Page 49 - Headingtonian Magazine 2017
P. 49

Why do you think there are so few women
in engineering? This is a question I get asked frequently; it was an interview question for
an internship, it is a question that my work colleagues ask me often, and to be honest, it is a question I ask myself a lot when I am working in an exquisite place like McLaren, looking around the engineering department in disbelief.
I believe there has been a stigma associated with what engineering is deemed to be; what it represents to a woman.
Just because as a child I didn’t immediately pick up a can of WD-40 and start playing around with bolts and car parts, doesn’t mean that I wasn’t thinking about them. In fact I thought about how things are put together and “why that was there” so often, I began
to develop a very logical thought process to problems and objects.
At Headington, being inquisitive as a girl was a good thing. It gave me the opportunity to ask as many questions as I wanted. I particularly remember loving Mr. Howe’s IT classes,
and how he would introduce us to new technologies that were coming out in the near future, all because of scientific research.
When I was choosing my A levels, I remember walking down Headington hallways and passing a poster displaying flexible solar panels. As I started reading I saw it was advertising a Materials Engineering day course at Oxford University. It involved tech,
chemistry and free food. Easy, I was in!
After spending the day at the University, floating magnets in their superconducting state and learning about ink that allowed a current to pass through it, I was hooked.

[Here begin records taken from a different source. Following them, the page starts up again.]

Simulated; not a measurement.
{"formula": "PtAl3", "space_group": "Cmcm", "property": "orbital make-up of the electronic states", "method": {"name": "r²SCAN, with Löwdin's projections of the states", "program": "our DFT code", "known_error": "In our tests on 61 crystals, our DFT code and VASP agreed within 0.05 eV on a centre and 1 point on a share nine times in ten, but another choice of orbitals often changes a share by 10 to 60% of itself, and typically moves a centre by 0.1 eV, or by 0.3 for an early metal's d and 0.7 for a metal's p."}, "notes": ["Our DFT code projects the states on free atoms' orbitals, made orthogonal by Löwdin's method, and our own script averages over energy, so counts and shares are approximate.", "A shell's centre is the mean energy of the middle 80% of its filled states, over all its element's atoms, and its marks are the means around their 10% and 90% points. Its count includes its share of the bonds, so a formally empty shell has one too.", "Energies are from the Fermi level, and states are counted down to −12 eV, or −17 for Al 3p. A shell may have gaps between its marks, so its centre is a mean and needn't be a level. Weight in a distant band can pull a mark far out, and the centre too.", "Densities of states are of both spins, and are converged to about 5%, except beside narrow peaks and in dips. Those at the Fermi level are averaged over about 0.1 eV, so beside a steep edge they take in its tail.", "The rest of the states lies in shells that aren't named, such as most elements' outer s, or in no orbital, as between the atoms. Most metals' empty p shells aren't projected on, so their neighbours' counts and shares take in part of that weight.", "These states are calculated without spin–orbit coupling, which would split Pt 5d."], "caution": "The crystal's structure or ground state is in some doubt; see the notes after the results.", "structure": {"cell": {"a": 3.801, "b": 8.793, "c": 7.803}, "sites": [["Pt", "4c", 0, 0.2215, 0.25], ["Al", "4c", 0, 0.9335, 0.25], ["Al", "8f", 0, 0.3579, 0.5462]], "relaxed_in": "r²SCAN", "starting_structure": "a calculated one from the Open Quantum Materials Database"}, "values": {"filled_shells": {"Pt 5d": {"electrons_per_atom": 9.0, "centre_eV": -4.9, "lower_mark_eV": -6.5, "upper_mark_eV": -2.9}, "Al 3p": {"electrons_per_atom": 2.1, "centre_eV": -4.24, "lower_mark_eV": -8.6, "upper_mark_eV": -0.8}}, "states_at_the_fermi_level_per_eV_per_atom": 0.27, "mean_states_per_eV_per_atom_in_ranges_from_the_fermi_level": {"−1.5 to 0 eV": 0.32, "−0.3 to 0 eV": 0.29, "0 to 0.3 eV": 0.22, "0 to 1.5 eV": 0.28}, "shares_at_the_fermi_level_percent": {"Al 3p": 58, "Pt 5d": 13, "the rest": 29}, "states_at_the_fermi_level_per_eV_per_atom_of_its_element": {"Pt 5d": 0.14, "Al 3p": 0.21}}, "ground_state": {"method": "r²SCAN", "program": "our DFT code", "energy_above_hull_meV_per_atom": 57, "magnetic_order": "none"}, "notes_on_the_results": {"notes": ["Within 1.5 eV of the Fermi level the density of states, per eV and atom and averaged over about 0.1 eV, is highest (0.40) at +1.10 eV. Within 1.5 eV of the Fermi level it is lowest (0.16) at +0.55 eV.", "The remaining notes are on the crystal's structure and ground state.", "Another structure of this formula, one built by analogy with a form of NiAl₃, in space group Pnma, lies 22 meV per atom below the crystal."]}, "run_times": {"this_property": ["Our DFT code, r²SCAN single point with density of states (8 atoms, 500 k-points, 3,249-point k-mesh for the density of states): 19 s on 16 vCPUs (Intel Xeon)."]}}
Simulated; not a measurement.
{"formula": "Y4GeAs3", "space_group": "Pm-3m", "property": "electric field gradients and quadrupole couplings", "method": {"name": "r²SCAN", "program": "dft", "known_error": "In our tests on 74 crystals, 83 quadrupole couplings of various elements lay typically 10% from the measured ones, and within 25% four times in five, though small ones can be far off."}, "notes": ["The gradients are for atoms at rest. Vzz is the tensor's principal value of largest size. A coupling is the size of eQVzz/h, for the isotope's tabulated quadrupole moment Q (Stone, IAEA, INDC(NDS)-0833, 2021). A site's number counts its element's sites in the structure's order."], "caution": "Some of these results are doubtful; see the notes after them.", "structure": {"cell": {"a": 5.835}, "sites": [["Y", "1a", 0, 0, 0], ["Y", "3c", 0, 0.5, 0.5], ["Ge", "1b", 0.5, 0.5, 0.5], ["As", "3d", 0.5, 0, 0]], "relaxed_in": "r²SCAN", "starting_structure": "a calculated one from the Alexandria database"}, "values": {"sites": {"Y1": {"Vzz_1e21_V_per_m2": 0.0}, "Y2": {"Vzz_1e21_V_per_m2": 0.29, "asymmetry": 0.0}, "Ge": {"Vzz_1e21_V_per_m2": 0.0}, "As": {"Vzz_1e21_V_per_m2": -1.52, "asymmetry": 0.0, "Vzz_axis": "along ⟨100⟩ (towards a neighbouring Y)", "isotope": "75As", "quadrupole_coupling_size_MHz": 11.4, "highest_NQR_line_MHz": 5.72}}}, "ground_state": {"method": "r²SCAN", "program": "dft", "energy_above_hull_meV_per_atom": 60, "magnetic_order": "none"}, "notes_on_the_results": {"notes": ["Among the atoms of As, Vzz lies along 3 different directions.", "By Löwdin's projections, As's p orbital along the axis of Vzz holds 1.37 electrons, and the two across it 1.34 each on average. These counts move charge from anions to cations, so they compare only between sites with like neighbours, and to about 0.03 electron. In our tests an imbalance of under 0.2 electron followed the gradient poorly.", "At Y2, a coarser mesh of k-points may change the gradient by up to a quarter, or by 0.04 × 10²¹ V/m² where it is small."]}, "run_times": {"this_property": ["r²SCAN single point with electric field gradients, 2 runs (8 atoms): 13 s (11×11×11 k-mesh) and 19 s (2,048 k-points) on 4 vCPUs (AMD EPYC).", "r²SCAN single point (8 atoms, 500 k-points): 10 s on 4 vCPUs (AMD EPYC).", "Together these used 2.8 vCPU-minutes."]}}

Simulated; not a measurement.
{"material": "Mo3NiB3", "space_group": "Cmcm (63)", "method": "Plane-wave PAW DFT in our DFT code, on a perfect, fully ordered crystal, which may really be disordered, or stable only at another pressure or temperature. The main method, r²SCAN, relaxed it at 0 K within its space group, and searched its primitive cell for a lower electronic or magnetic state. Its Fermi surface is in r²SCAN, PBEsol, LAK (the meta-GGA of Lebeda, Aschebrock and Kümmel), HSE06 and r²SCAN with spin–orbit coupling, all from that structure and any moments, with no further search. Spin–orbit coupling is left out unless it's named. The interpolated bands were cut into sheets at a row of energies, for a thermal mean at 295 K, and Chambers's formula was summed over the electrons' semiclassical orbits on them, without magnetic breakdown. Except in any section on phonons, the scattering isn't calculated. Every state is assumed to have either the same mean free path λ or the same relaxation time, whose size then cancels from the weak-field Hall coefficient. In r²SCAN, PBEsol, LAK, HSE06 and r²SCAN with spin–orbit coupling the sheets are the program's coarser ones, since the run with the usual ones failed.", "definitions": "The Hall tensor R is that of E = (R B) × J, and is negative for electrons. Its mean is a third of its trace. The Hall density is 1/|eR|, from that mean, and counts the carriers only for a single round pocket. ρλ is the resistivity times an equal path, and its mean is that of the mean conductivity. The Hall mobility is the size of the mean R over the mean resistivity, so in an anisotropic metal it mixes directions. It's left out where the anisotropy is extreme, or puts it above the mobility for every choice of axes. The ballistic conductance is per area of the named plane. x lies along a, y in the plane of a and b, and z at right angles to both.", "tests": "Our tests, as shares of a Hall tensor's largest component (or of 0.5e-10 m³/C, if that is more), for assumed scattering: in the main method, finer meshes and sheets moved 4,153 metals' tensors at 0 K by a median 0.2%, nine in ten by 1% or less, and the worst by 56%. Coarser sheets, which stand in where the usual ones fail, moved about 60 mostly small cells' at 295 K by a median of under 1% (the larger ones' by under 2%), and by up to 13%, but for 145% in the most anisotropic. In PBEsol, VASP with BoltzTraP2 repeated 128 cells of up to 8 atoms within a median 3% for equal paths and 5% for equal times, though a tenth were over about 20% off, and the worst 74%. The finer settings moved the mean transverse magnetoresistance at 100 T nm by a median 0.3% of itself and up to 10%, and the coarser ones by up to 7%, where it's over 0.001%. HSE06's k-mesh is twice as coarse as the others', and neither it nor the phonons' meshes were tested.", "lab_check": "Our Hall coefficients missed their lab check, which was fixed beforehand for equal paths. In 15 nonmagnetic compounds at room temperature, two of them silicides and none an aluminide, the main method's differed from the measured ones by a median 61%, with one sign wrong, and 5 of 14 elements' signs were wrong too. For equal times the compounds' differed by 56%, with no sign wrong. With the phonons' own scattering they differed by 39%, with no sign wrong, in the 14 that gave a value. Most of the measurements are of films or were read off figures, and three doubtful ones were left out. Other studies of three of our worst misses, which we looked for only afterwards, differ from those used by up to tenfold and lie nearer to ours, so these figures may overstate our errors up to twofold.", "doubts": ["Some of these results are doubtful; see the notes after them."], "with_the_phonons'_scattering": "Its phonons weren't calculated, so its stability is unchecked too.", "Hall_coefficient_at_295_K_for_assumed_scattering_1e-10_m3_C": {"r²SCAN": {"equal_mean_free_paths": {"field along a": -2.8, "field along b": -0.8, "field along c": -3.48, "mean": -2.36}, "equal_relaxation_times": {"field along a": -2.86, "field along b": -1.87, "field along c": -4.61, "mean": -3.11}}, "PBEsol": {"equal_mean_free_paths": {"field along a": -2.49, "field along b": -0.525, "field along c": -3.05, "mean": -2.02}, "equal_relaxation_times": {"field along a": -2.58, "field along b": -1.72, "field along c": -4.34, "mean": -2.88}}, "LAK": {"equal_mean_free_paths": {"field along a": -3.06, "field along b": -1.17, "field along c": -3.61, "mean": -2.62}, "equal_relaxation_times": {"field along a": -3.13, "field along b": -2.03, "field along c": -4.59, "mean": -3.25}}, "HSE06": {"equal_mean_free_paths": {"field along a": -3.73, "field along b": -0.977, "field along c": -3.21, "mean": -2.64}, "equal_relaxation_times": {"field along a": -3.54, "field along b": -2.12, "field along c": -4.53, "mean": -3.4}}, "r²SCAN with spin–orbit coupling": {"equal_mean_free_paths": {"field along a": -2.66, "field along b": -0.527, "field along c": -3.47, "mean": -2.22}, "equal_relaxation_times": {"field along a": -2.92, "field along b": -1.68, "field along c": -4.43, "mean": -3.01}}}, "its_mean_for_equal_paths": {"sign": "All 5 methods with a value have it negative, though they share that assumption.", "range_across_methods_1e-10_m3_C": 0.62, "as_percent_of_their_mean_size": 26.0}, "from_that_mean": {"r²SCAN": {"sign": "as of electrons", "Hall_density_1e22_per_cm3": 2.64, "Hall_density_per_atom": 0.271, "Hall_mobility_for_each_nm_of_path_cm2_V_s": 1.64}, "PBEsol": {"sign": "as of electrons", "Hall_density_1e22_per_cm3": 3.09, "Hall_density_per_atom": 0.316, "Hall_mobility_for_each_nm_of_path_cm2_V_s": 1.41}, "LAK": {"sign": "as of electrons", "Hall_density_1e22_per_cm3": 2.39, "Hall_density_per_atom": 0.244, "Hall_mobility_for_each_nm_of_path_cm2_V_s": 1.81}, "HSE06": {"sign": "as of electrons", "Hall_density_1e22_per_cm3": 2.36, "Hall_density_per_atom": 0.242, "Hall_mobility_for_each_nm_of_path_cm2_V_s": 1.78}, "r²SCAN with spin–orbit coupling": {"sign": "as of electrons", "Hall_density_1e22_per_cm3": 2.81, "Hall_density_per_atom": 0.288, "Hall_mobility_for_each_nm_of_path_cm2_V_s": 1.5}}, "by_band_in_r²SCAN_for_equal_paths": {"about": "The bands near the Fermi level, upwards in energy, but for those with next to no part. Two that a screw axis sticks together on a face of the zone count as one.", "bands": [{"percent_of_the_conductivity": 75.7, "part_of_the_mean_Hall_coefficient_1e-10_m3_C": -0.277}, {"percent_of_the_conductivity": 23.9, "part_of_the_mean_Hall_coefficient_1e-10_m3_C": -1.95}, {"percent_of_the_conductivity": 0.4, "part_of_the_mean_Hall_coefficient_1e-10_m3_C": -0.136}]}, "magnetoresistance": {"about": "The rise of the resistivity in a field, in % and to no finer than 0.001, for equal paths. It depends only on the field times the path. A mean is over fields and currents along x, y and z. These values have no lab check.", "transverse_mean": {"r²SCAN": {"100 T nm": 2.2, "1000 T nm": 43.0}, "PBEsol": {"100 T nm": 2.2, "1000 T nm": 42.0}, "LAK": {"100 T nm": 2.1, "1000 T nm": 43.0}, "HSE06": {"100 T nm": 1.8, "1000 T nm": 40.0}, "r²SCAN with spin–orbit coupling": {"100 T nm": 2.6, "1000 T nm": 52.0}}, "longitudinal_mean": {"r²SCAN": {"100 T nm": 0.98, "1000 T nm": 18.0}, "PBEsol": {"100 T nm": 0.98, "1000 T nm": 18.0}, "LAK": {"100 T nm": 0.97, "1000 T nm": 18.0}, "HSE06": {"100 T nm": 0.76, "1000 T nm": 15.0}, "r²SCAN with spin–orbit coupling": {"100 T nm": 0.81, "1000 T nm": 15.0}}, "in_r²SCAN_at_100_T_nm": {"field along x": {"current along x": 1.1, "current along y": 2.4, "current along z": 2.2}, "field along y": {"current along x": 1.7, "current along y": 0.87, "current along z": 1.6}, "field along z": {"current along x": 2.1, "current along y": 3.2, "current along z": 0.97}}}, "Fermi_surface": {"r²SCAN": {"rho_lambda_1e-16_ohm_m2": {"along a": 15.4, "along b": 13.3, "along c": 14.7, "mean": 14.4}, "mean_speed_1e5_m_s": 4.36, "ballistic_conductance_1e15_S_m2": {"(001)": 0.49, "(100)": 0.488, "(010)": 0.529, "(110)": 0.503, "(101)": 0.491, "(011)": 0.538, "(111)": 0.503}}, "PBEsol": {"rho_lambda_1e-16_ohm_m2": {"along a": 15.5, "along b": 13.3, "along c": 14.6, "mean": 14.4}, "mean_speed_1e5_m_s": 4.12, "ballistic_conductance_1e15_S_m2": {"(001)": 0.494, "(100)": 0.489, "(010)": 0.53, "(110)": 0.503, "(101)": 0.49, "(011)": 0.539, "(111)": 0.503}}, "LAK": {"rho_lambda_1e-16_ohm_m2": {"along a": 15.3, "along b": 13.4, "along c": 14.8, "mean": 14.4}, "mean_speed_1e5_m_s": 4.42, "ballistic_conductance_1e15_S_m2": {"(001)": 0.487, "(100)": 0.49, "(010)": 0.528, "(110)": 0.507, "(101)": 0.493, "(011)": 0.538, "(111)": 0.506}}, "HSE06": {"rho_lambda_1e-16_ohm_m2": {"along a": 15.9, "along b": 13.7, "along c": 15.1, "mean": 14.8}, "mean_speed_1e5_m_s": 5.43, "ballistic_conductance_1e15_S_m2": {"(001)": 0.473, "(100)": 0.469, "(010)": 0.515, "(110)": 0.486, "(101)": 0.474, "(011)": 0.524, "(111)": 0.486}}, "r²SCAN with spin–orbit coupling": {"rho_lambda_1e-16_ohm_m2": {"along a": 15.5, "along b": 13.6, "along c": 15.5, "mean": 14.8}, "mean_speed_1e5_m_s": 4.3, "ballistic_conductance_1e15_S_m2": {"(001)": 0.465, "(100)": 0.481, "(010)": 0.515, "(110)": 0.495, "(101)": 0.482, "(011)": 0.521, "(111)": 0.494}}}, "at_0_K": {"Hall_coefficient_1e-10_m3_C": {"r²SCAN": {"equal_mean_free_paths": {"field along a": -3.35, "field along b": -0.411, "field along c": -3.54, "mean": -2.43}, "equal_relaxation_times": {"field along a": -2.76, "field along b": -1.77, "field along c": -4.55, "mean": -3.03}}}, "largest_change_of_a_component_with_finer_meshes_and_sheets_in_r²SCAN": {"equal_mean_free_paths": {"1e-10_m3_C": 0.033, "percent_of_the_largest_component": 0.9}, "equal_relaxation_times": {"1e-10_m3_C": 0.021, "percent_of_the_largest_component": 0.5}}}, "copper_calculated_likewise": {"Hall_coefficient_at_295_K_1e-10_m3_C": {"with_the_phonons'_scattering": {"r²SCAN": -0.399, "PBEsol": -0.389, "RPBE": -0.477}, "equal_mean_free_paths": {"r²SCAN": -0.357, "PBEsol": -0.358, "LAK": -0.35, "HSE06": -0.375}, "equal_relaxation_times": {"r²SCAN": -0.452, "PBEsol": -0.453, "LAK": -0.444, "HSE06": -0.472}}, "transverse_magnetoresistance_at_100_T_nm_percent": {"r²SCAN": 0.027, "PBEsol": 0.027, "LAK": 0.027, "HSE06": 0.028}}, "structure_in_r²SCAN": {"conventional_cell": {"lengths_A": [3.1765, 8.4116, 10.7294], "angles_deg": [90.0, 90.0, 90.0]}, "primitive_vectors_A": [[1.5882, -4.2058, 0.0], [1.5882, 4.2058, 0.0], [0.0, 0.0, 10.7294]], "fractional_sites": [["Mo", 0.9993, 0.0007, 0.25], ["Mo", 0.0007, 0.9993, 0.75], ["Mo", 0.7131, 0.2869, 0.1085], ["Mo", 0.2869, 0.7131, 0.6085], ["Mo", 0.7131, 0.2869, 0.3915], ["Mo", 0.2869, 0.7131, 0.8915], ["Ni", 0.0, 0.0, 0.0], ["Ni", 0.0, 0.0, 0.5], ["B", 0.2936, 0.7064, 0.25], ["B", 0.7064, 0.2936, 0.75], ["B", 0.5878, 0.4122, 0.6039], ["B", 0.4122, 0.5878, 0.1039], ["B", 0.5878, 0.4122, 0.8961], ["B", 0.4122, 0.5878, 0.3961]]}, "notes_on_the_results": {"doubts": ["In HSE06 the program warned of a possible lower state, with a gap or unpaired spins, though true metals can get that warning too. None was searched for."]}, "run_times": ["r²SCAN relaxation of the crystal, with a search for lower electronic states, in our DFT code (14 atoms): 496 s on 32 vCPUs (AMD EPYC 9755).", "r²SCAN Fermi sheets at 295 K, with their orbits in a magnetic field, in our DFT code, 2 runs (14 atoms): 85 to 191 s each on 16 vCPUs (AMD EPYC).", "r²SCAN Fermi sheets at 0 K, with their orbits in a magnetic field, in our DFT code, 2 runs (14 atoms): 101 to 206 s each on 16 vCPUs (AMD EPYC 9755, Intel Xeon).", "PBEsol Fermi sheets at 295 K, with their orbits in a magnetic field, in our DFT code, 2 runs (14 atoms): 168 to 227 s each on 16 vCPUs (Intel Xeon).", "LAK Fermi sheets at 295 K, with their orbits in a magnetic field, in our DFT code, 2 runs (14 atoms): 97 to 122 s each on 16 vCPUs (AMD EPYC, Intel Xeon).", "HSE06 Fermi sheets at 295 K, with their orbits in a magnetic field, in our DFT code, 2 runs (14 atoms): 166 to 842 s each on 16 vCPUs (AMD EPYC 9755, Intel Xeon).", "r²SCAN with spin–orbit coupling Fermi sheets at 295 K, with their orbits in a magnetic field, in our DFT code, 2 runs (14 atoms): 93 to 1,299 s each on 16 vCPUs (AMD EPYC 9755, AMD EPYC 9R45)."]}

This is what I wanted to be involved in, materials engineering. Engineering the materials that make this world.
I then began looking into what engineering would allow me to do and this is where the topic ‘women in engineering’ got interesting.
Searching the corners of the Internet, I couldn’t find many inspirational videos or articles about a woman “like me” making it in science. I am a girls-girl who can easily spend 3 hours sitting in a salon, and it didn’t look as though this industry was for people like that; people like me.
Being strong-willed and driven, I went into Materials Engineering anyway and got a place at Manchester University.
After the first couple of years studying it really didn’t seem too bad; yes there are quite a
few more boys there than girls, but it wasn’t awkward or lonely. What’s the controversy and where’s the sexism? I began to learn that engineering is not about portraying the hard, tough and mighty version of yourself. If you are interested in it, then go for it!
I really got stuck into my course and, by the end of my second year, I had worked hard
enough to earn an industrial placement year, a year where I could go and work in a business relevant to my degree.
This was fantastic for me; at this stage I was so keen to see what was out there, to apply my knowledge to something useful. I wanted something that was pressured, high profile and verging on sporty- to have that team vibe I thrive on so much.
I took a stab in the dark and wrote a letter to McLaren, attaching my CV. Six months passed and I heard nothing, I got an offer from Morgan’s Materials and was pursuing Bentley at the time, when I got a call inviting me to interview at McLaren Technology Centre the following week.
After four days of nervous planning, a day of tough assessments and a ride in the world’s coolest glass elevator, I secured a year at McLaren for engineering - and what a place it is to work.
I’m now here sitting on a mezzanine floor above some of the world’s finest sports cars. My background noise is the sound of a V8. My backdrop is one spotlessly glamorous production centre, and my job: making these cars perform at the forefront of technology. As I walk down the perfect production line on those polished floors, I don’t feel weird that I’m one of the few girls working in this place or that I have a handbag on my arm, I feel empowered and I love it.